I am using gdalwarp
to convert GeoPDFs of processed maps to GeoTIFFs (for later stitching into a larger GeoTIFF) using the following command:
gdalwarp -t_srs EPSG:28356 -r cubic -cutline "nsw_map_boundaries\20160506_nsw_map_bounds.geojson" -cwhere "name = '9030-4S SPRINGWOOD'" -crop_to_cutline -dstalpha "9030-4S SPRINGWOOD.pdf" "9030-4S SPRINGWOOD.tif"
The GeoPDFs have collars, so the cutline file contains the boundaries of the actual maps. EPSG:28356 is the projection of the map (GDA94 / MGA Zone 56).
Unfortunately this approach turns a 10MB PDF into a 70MB GeoTiff! The warping also re-orients the map to align with the UTM grid.
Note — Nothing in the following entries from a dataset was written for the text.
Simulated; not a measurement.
{"formula": "SiC", "space_group": "P6_3mc", "property": "point defect", "of": {"defect": "Al on Si's site", "site": ["Si", "2b", "1/3", "2/3", 0.75]}, "method": {"name": "DD-RSH-CAM supercell at one k-point, with the atoms relaxed from where r²SCAN left them after a search in PBEsol, and corrected for its size", "program": "VASP 6.6.1, with our DFT code for the band gap and the permittivities, and pydefect 0.10.1 for the correction", "known_error": "Four deep acceptors' levels were 0.4 to 1.2 eV deeper than measured; those tests had no relaxation in the hybrid."}, "notes": ["Only the nearest neighbours are listed, so longer bonds may be left out. An element's sites are numbered in the order in which the structure lists them.", "The remaining notes are on the crystal's structure and ground state.", "The gap in r²SCAN is typically 20 to 30% too narrow, by our tests."], "caution": "Some of these results are doubtful; see the notes after them.", "values": {"host_band_gap_eV": 2.89, "stable_charges": [0, -1], "further_charges_may_be_stable": true, "transition_levels": [{"charges": "0/-1", "above_valence_band_eV": 0.73, "below_conduction_band_eV": 2.16}], "capture_of_a_carrier": {"charge_before": 0, "captures": "electron", "zero_phonon_line_eV": 2.16, "relaxation_energy_eV": 0.35, "mean_phonon_energy_meV": 89, "huang_rhys_factor": 3.9, "classical_barrier_to_nonradiative_capture_eV": 2.34, "emission_peak_if_radiative_eV": 1.81, "emission_width_at_300_K_eV": 0.43}}, "measured": ["Measured on SiC (4H, P63mc): defect level above the valence band 200 meV, or 0.2 eV (for Al, acceptor, approximate).", "Measured on SiC (phase not stated, 4-layer polytype): defect level above the valence band 190 meV (for Al, acceptor, shallowest reported value, approximate, polytype not restated (4H discussed)).", "Measured on SiC (6H, P63mc): defect level above the valence band 0.249 eV (for Al, acceptor, one of several levels listed).", "Measured on SiC (4H, P63mc): defect level above the valence band 198 meV, or 0.198 eV (for Al, acceptor, hexagonal Si site).", "Measured on SiC (4H, P63mc): defect level above the valence band 201 meV (for Al, 298 K, acceptor, cubic site).", "Measured on SiC (4H, P63mc): defect level above the valence band 190 meV, or 0.19 eV (for Al, shallow acceptor)."], "structure": {"cell": {"a": 3.079, "c": 20.137}, "sites": [["Si", "2a", 0, 0, 0], ["Si", "2b", "1/3", "2/3", 0.1249], ["Si", "2b", "1/3", "2/3", 0.3751], ["Si", "2b", "1/3", "2/3", 0.75], ["C", "2a", 0, 0, 0.0938], ["C", "2b", "1/3", "2/3", 0.2186], ["C", "2b", "1/3", "2/3", 0.4688], ["C", "2b", "1/3", "2/3", 0.844]], "relaxed_in": "r²SCAN", "starting_structure": "a measured one from the Crystallography Open Database"}, "ground_state": {"method": "r²SCAN", "program": "our DFT code", "energy_above_hull_meV_per_atom": 0, "magnetic_order": "none"}, "notes_on_the_results": {"notes": ["Charges from +1 to −1 were calculated, in a supercell of 144 atoms whose images lie 9.2 Å apart. There, at one mean-value k-point, away from Γ, VASP relaxed 24 defect structures with PBEsol, and then, with r²SCAN, the best at each charge that the defect held. A relaxation stops, often at its first step in the second functional, once it is predicted to gain under 4 meV more in the first or 8 meV in the second, and that gain is counted. One that runs out of steps may have up to 50 meV left. The size correction (after Kumagai and Oba) uses a static permittivity of 9.8 to 10.1 by axis. Each of three sites of Si had its own search through the charges. The numbers here are for the site Si4, on which the defect costs least in r²SCAN, to within 0.05 eV, at a charge of 0. Of the four sites that Si has, only three were calculated.", "VASP then relaxed the perfect cell and four of the defect's structures in DD-RSH-CAM, on the same lattice. The perfect cell's atoms hardly moved. The valence-band top is the perfect cell's highest level, moved by r²SCAN's step from its k-point to the true top, and the gap of 2.9 eV is DD-RSH-CAM's by our DFT code. DD-RSH-CAM's share of exact exchange falls from 100% at short range to 15% at long range, which is the inverse of the crystal's electronic permittivity, and is half way between at 0.3 Å.", "With r²SCAN, VASP also ran the states that are stable or nearly so in a larger supercell, of 304 atoms whose images lie 13.4 Å apart, but at a charge of 0, a carrier that was held in the first cell didn't stay localised there. So they all keep the first cell's energies, of which that state's is less sure than usual.", "As the Fermi level rises through the gap, the defect's charge goes from 0 to −1. (0/−1) lies 0.73 eV above the valence-band top and 2.16 eV below the conduction-band bottom. No positive state was found to be stable in the gap (but no starting structure put a second hole into the first one's distortion).", "Counting from the valence-band top, the study from r²SCAN's energies, in HSE06's gap of 2.7 eV, has (0/−1) at 0.58 eV. That puts (0/−1) 2.08 eV below HSE06's conduction-band bottom. That study's energy at a charge of 0 isn't plain r²SCAN's, whose self-interaction tends to spread a carrier. The trapped hole's energy is taken from its orbital, as calculated in the same structure without that carrier. Not all of that study's levels are settled.", "At a charge of −1, it has 4 C at 1.97 Å, where Si had 4 C at 1.89 Å. At a charge of 0, with one unpaired electron and 40% of the atoms' spin on two C, it has 4 C at 1.95 to 2.07 Å, where Si had 4 C at 1.89 Å.", "The defect's own relaxation in DD-RSH-CAM gained 0.03 eV at 0 and 0.01 eV at −1. With self-interaction taken out, the study in r²SCAN traps a hole 0.58 eV from the valence-band top, at a charge of 0. Methods can differ by half an eV or more on such a carrier, even on one structure.", "At a charge of 0 the defect can capture an electron from the conduction-band bottom, which frees 2.16 eV. The atoms then move, by 0.8 amu^½ Å in mass-weighted distance, and give 0.35 eV to phonons, so the emission peaks at 1.81 eV. Of that relaxation, 0.05 eV is the correction for the cell's size, mostly for the ions' polarisation beyond it. The motion and its forces are only those within the cell. By the forces that set off that motion, the phonons' mean energy is 89 meV, and so the Huang–Rhys factor is 3.9. That makes the band 0.42 eV wide at half its height in the cold, and 0.43 eV at 300 K. The two states' parabolas cross 2.3 eV up, which is the classical barrier to capture without light. Any error in DD-RSH-CAM's gap passes into these energies. Stiff modes rule the phonons' mean energy, so the Huang–Rhys factor is a lower bound. This hybrid's light wasn't checked against measurement.", "The levels on the other sites are only for information, and are from r²SCAN's energies, counted from HSE06's valence-band top. On Si2 it costs 0.03 eV more in mid-gap, and has (0/−1) at 0.60 eV. On Si3 it costs 0.05 eV more in mid-gap, and has (0/−1) at 0.59 eV.", "These further numbers aren't settled. A state at a charge of +1 isn't counted, since a carrier is held only weakly or loosely, and a distortion that wasn't calculated might trap it. If it is counted, then by DD-RSH-CAM's own states, at +1, 0 and −1, (+1/0) lies 0.08 eV above the valence-band top. The energy of so spread a hole depends on the cell. At its one k-point, the perfect crystal's highest filled level lies 0.19 eV below the valence-band top, and the hole gains up to 0.24 eV by exchange with itself.", "The remaining notes are on the crystal's structure and ground state.", "One structure of this formula that might lie lower, SiC (a second form in space group R3m, with 98 atoms in its primitive cell), went uncalculated, so the energy above the hull may be too low."]}, "run_times": {"this_property": ["Our DFT code, r²SCAN DFPT permittivity and Born charges with their ground state (16 atoms, 128 k-points, further k-points of its own for the field's response): 10 s on 16 vCPUs (AMD EPYC).", "Our DFT code, RPA@r²SCAN dielectric matrix at one q-point with its ground state (16 atoms, 9 k-points, 690 empty bands, 150 eV screening cutoff): 20 s on 16 vCPUs (AMD EPYC).", "Our DFT code, DD-RSH-CAM single point (16 atoms, 128 k-points): 38 s on 16 vCPUs (AMD EPYC).", "Our DFT code, r²SCAN single point (16 atoms, 128 k-points): 8 s on 4 vCPUs (AMD EPYC).", "Our DFT code, HSE06 single point (16 atoms, 128 k-points): 29 s on 16 vCPUs (AMD EPYC).", "Our DFT code, r²SCAN single point with band energies (16 atoms, 200 k-points, bands at 4 k-points): 8 s on 4 vCPUs (AMD EPYC).", "Our DFT code, r²SCAN DFPT Γ-point phonons, permittivity and Born charges with their ground state (16 atoms, 128 k-points, further k-points of its own for the field's response): 30 s on 16 vCPUs (AMD EPYC).", "pydefect, finite-size charge corrections, 40 runs: 2 to 13 s each on 4 vCPUs, summing to 2.1 min.", "Its runs, timed or not, include those on the perfect crystal, and the semilocal search for the defect's structures."]}}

15.973075], [4.308795, 3.977916, 7.992567], [4.288553, 3.999936, 15.990679], [-0.000183, -0.042639, 1.97931], [5.524838, -0.000109, 9.987084], [5.523296, 0.004352, 17.97423], [2.750073, 2.762508, 1.971479], [2.760828, 2.762118, 9.991043], [2.721959, 2.767329, 17.976088], [1.547674, 1.182262, 3.973965], [1.521179, 1.239955, 11.988312], [1.605091, 1.136016, 20.025473], [4.311214, 1.524178, 3.972548], [4.313782, 1.550793, 11.986865], [4.36402, 1.615933, 19.941559], [1.166091, 3.915696, 3.985034], [1.210295, 3.973249, 11.988691], [1.118537, 3.891653, 19.976668], [3.991694, 4.266205, 3.978451], [4.002898, 4.284087, 11.987244], [3.875722, 4.401871, 20.031094], [5.524474, -0.020795, 5.987642], [5.52324, 0.000151, 13.988472], [2.762819, 2.755327, 5.982115], [2.76325, 2.761924, 13.984513], [2.75698, 2.744687, 21.949304], [0.02113, 0.030172, 0.02991], [5.524026, 1.4e-05, 7.991852], [5.556502, 0.001406, 15.959354], [2.762026, 2.762014, 7.991852], [2.795417, 2.755221, 16.0122], [5.536613, 0.080559, 4.009813], [5.524039, 2.1e-05, 11.987778], [5.600169, -0.044788, 19.939448], [2.743197, 2.841769, 3.957802], [2.762039, 2.762021, 11.987778], [2.851761, 2.754012, 20.037743], [2.772258, 0.022725, 1.938615], [2.762069, 2.2e-05, 9.99149], [2.787455, 3.8e-05, 17.94925], [0.022483, 2.858946, 1.967843], [5.524405, 2.762062, 9.993549], [5.622038, 2.730885, 17.941658], [2.768531, 0.015307, 5.991447], [2.762008, 2e-05, 13.984066], [5.506532, 2.829086, 5.992432], [5.523673, 2.76198, 13.982007], [5.589652, 2.724955, 22.066926], [1.195512, 1.675587, 23.993861], [1.147808, 1.704067, 32.070271], [1.140994, 1.700343, 40.158433], [3.825998, 1.13571, 24.077359], [3.797297, 1.118967, 32.104679], [3.79128, 1.109011, 40.202814], [4.031858, 1.291642, -0.082652], [1.7342, 4.380422, 24.028515], [1.731123, 4.387192, 32.074917], [1.723469, 4.378687, 40.179673], [4.375271, 3.812477, 23.960063], [4.380612, 3.802093, 32.109325], [4.371445, 3.802378, 40.205326], [4.186508, 4.05549, -0.054133], [0.032011, -0.036227, 26.099352], [0.027755, -0.011543, 34.179495], [0.017085, -0.031565, 42.295133], [2.810353, 2.784721, 26.043894], [2.731686, 2.752435, 34.13056], [2.673956, 2.738146, 42.231291], [1.516368, 1.288466, 28.054561], [1.481013, 1.273262, 36.15077], [1.442018, 1.24586, 44.268227], [4.232884, 1.438165, 28.026638], [4.204586, 1.428623, 36.116579], [4.164558, 1.393947, 44.247859], [1.375919, 4.092504, 28.075809], [1.325546, 4.070369, 36.152781], [1.269715, 4.034658, 44.268937], [4.087914, 4.227701, 28.053068], [4.049118, 4.225731, 36.11859], [4.005844, 4.21769, 44.2483], [5.499274, 0.032458, 21.914254], [5.519661, 0.003919, 30.002602], [5.502376, -0.013464, 38.089865], [5.508546, -0.052922, 46.252083], [2.836564, 2.747035, 30.05083], [2.798446, 2.746557, 38.1388], [2.69956, 2.730752, 46.219698], [5.527921, -0.010467, 23.996633], [5.52621, -0.00892, 32.089798], [5.53342, -0.012998, 40.190556], [2.754436, 2.760673, 24.100182], [2.76421, 2.75308, 32.089798], [2.783096, 2.744204, 40.197718], [2.814405, 2.787671, 0.044216], [5.458983, -0.002488, 28.040436], [5.527066, -0.012504, 36.13468], [5.590554, -0.003776, 44.2538], [2.682633, 2.754795, 28.085759], [2.765066, 2.749496, 36.13468], [2.863521, 2.75659, 44.275239], [2.731745, -0.00201, 26.12791], [2.765075, -0.013275, 34.195602], [2.801501, 5.506427, 42.302989], [-0.093143, 2.766483, 26.023888], [0.019051, 2.75041, 34.171075], [0.140944, 2.754617, 42.272099], [2.79421, 0.005533, 22.068695], [2.735291, -0.003258, 29.99358], [2.765056, -0.011732, 38.073758], [2.813604, -0.002581, 46.227773], [5.437934, 2.756982, 30.00666], [5.511081, 2.748583, 38.098285], [5.693464, 2.791846, 46.21849]]}}, "run_times": ["r²SCAN relaxation of a strained layer in the DFT code, 4 runs (20 atoms): 73 to 129 s each on 16 vCPUs (Intel Xeon).", "r²SCAN bands and permittivity of a strained layer in the DFT code, 2 runs (20 atoms): 160 to 271 s each on 16 vCPUs (Intel Xeon).", "r²SCAN, HSE06, dielectric-dependent hybrid and spin–orbit levels of a strained layer in the DFT code, 2 runs (20 atoms): 118 to 317 s each on 16 vCPUs (AMD EPYC, Intel Xeon).", "r²SCAN relaxation of the superlattice (120 atoms): 724 s on 16 vCPUs (Intel Xeon)."]}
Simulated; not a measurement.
{"formula": "Fe3Al2Si3", "space_group": "P-1", "property": "large polarons", "method": {"name": "r²SCAN, by Fröhlich's model and Feynman's solution of it, from the band masses, the Born charges and the vibrations at Γ", "program": "dft", "known_error": "In our tests on six simple semiconductors and halides, the electrons' coupling lay within 20% of the value that follows from measurements in five (listed by Devreese, arXiv:cond-mat/0004497) and was half of it in CuCl (whose measured phonon we took from memory), and holes, edges of d or f bands and compounds of Pb, Bi or Po weren't tested."}, "notes": ["Masses are in electron masses, at the polar phonons' energy from each band edge, and α is the Fröhlich coupling. The model leaves out short-range forces, which can trap a carrier whatever its α.", "Here k is in the reciprocal vectors of the cell that is given.", "The remaining notes are on the crystal's structure and ground state.", "In an intermetallic compound, boride, carbide or silicide of a transition metal, the gap in r²SCAN can be too wide as well as too narrow."], "caution": "Some of these results are doubtful; see the notes after them.", "values": {"electron_frohlich_coupling": null, "electron_polaron_binding_meV": null, "electron_polaron_mass_m_e": null, "hole_frohlich_coupling": null, "hole_polaron_binding_meV": null, "hole_polaron_mass_m_e": null, "mean_longitudinal_polar_phonon_meV": 50}, "structure": {"cell": {"a": 4.561, "b": 6.27, "c": 7.392, "alpha": 101.85, "beta": 106.78, "gamma": 100.58}, "sites": [["Fe", "2i", 0.0393, 0.2914, 0.4143], ["Fe", "2i", 0.1345, 0.3181, 0.0569], ["Fe", "2i", 0.3645, 0.028, 0.2328], ["Al", "2i", 0.0503, 0.6443, 0.272], ["Al", "2i", 0.4135, 0.6749, 0.0512], ["Si", "2i", 0.1802, 0.9771, 0.8876], ["Si", "2i", 0.2752, 0.0411, 0.5322], ["Si", "2i", 0.4582, 0.587, 0.6521]], "relaxed_in": "r²SCAN", "starting_structure": "a measured one from the Crystallography Open Database"}, "ground_state": {"method": "r²SCAN", "program": "dft", "energy_above_hull_meV_per_atom": 0, "magnetic_order": "none"}, "notes_on_the_results": {"notes": ["ε∞ is 23.86 and ε₀ is 44.2, and 1/ε∞ − 1/ε₀, as a mean over directions, is 0.0192. The longitudinal polar modes that screen most lie between 31 and 64 meV.", "Electrons, at the zone-boundary point k = (0, 0.5, 0): the conductivity mass is 2.1, and α uses ⟨√m⟩² = 3.0. Summed over the polar modes, α is 0.56, and with a mean phonon of 50 meV the length √(ħ/2mω) is 5.0 Å. That is only a few atomic spacings, so the model's values are rough. The polaron is bound by 28.0 meV, and its mass is 2.5. With the band's anisotropy, the coupling is taken to add to the polaron's mass as α = 0.91 would in a round band. By direction and band, the masses run from about 0.66 to 9.5 or more, so one mass stands for them only roughly. None of these numbers for the electrons counts as a value, since in r²SCAN another valley, or a flat stretch of the band, lies within 0.05 eV of their edge, and the model leaves that out.", "Holes, at a point near k = (−0.35, 0.35, 0.05): the conductivity mass is 0.61, and α uses ⟨√m⟩² = 0.65. Summed over the polar modes, α is 0.26, and with a mean phonon of 50 meV the length √(ħ/2mω) is 10.9 Å. The polaron is bound by 12.9 meV, and its mass is 0.64. By direction and band, the masses run from about 0.42 to 1.3 or more, so one mass stands for them only roughly. None of these numbers for the holes counts as a value, since in r²SCAN another valley, or a flat stretch of the band, lies within 0.05 eV of their edge, and the model leaves that out.", "With so narrow a calculated gap, ε∞ and a light band's mass can be far off, and the polarons' values with them."]}, "run_times": {"this_property": ["r²SCAN DFPT Γ-point phonons, permittivity and Born charges with their ground state (16 atoms, 240 k-points, 1,400-point k-mesh for the field's response in a reduced basis): 34 min on 16 vCPUs (AMD EPYC).", "r²SCAN single point with band energies, 8 runs (16 atoms, 140 k-points): from 6 s to 17 s (both of those: bands at 15 k-points) on 16 vCPUs, summing to 81 s.", "Together these used 9.5 vCPU-hours."]}}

The main reason for the size is that the output GeoTIFFs are in 32-bit format. The original PDF files only have around 30 distinct colours (see below), so it would be more efficient if the GeoTIFFs were in 8-bit paletted colour. I haven't been able to find a flag or setting to do this.
Is there a way of achieving this – either with gdalwarp
, or other GDAL tools (or both)?
One constraint is that the GeoTIFFs do need to have transparency – either via alpha, or via a NoData value – for anything outside the cutline. The current gdalwarp
command uses alpha (-dstalpha flag), but only because I couldn't easily get a NoData value to work.
Sample PDF file available from the NSW Topo Map Portal: https://portal.spatial.nsw.gov.au/download/NSWTopographicMaps/DTDB_GeoReferenced_Raster_CollarOn_161070/2017/25k/9030-4S+SPRINGWOOD.pdf
Sample cutline file with all map boundaries can be downloaded from https://maps.ozultimate.com/wiki/downloads (direct link)
Best Answer
You need to specify the output compression type. Using (lossy) JPEG will get you a much smaller output tif (~12MB).
Alternatively, a 3 stage process will get you a paletted (~9MB) image. There is a manual step, you'll need to figure out what value is outside the clipline after converting to palletted with
rgb2pct.py
to assign it to NoData.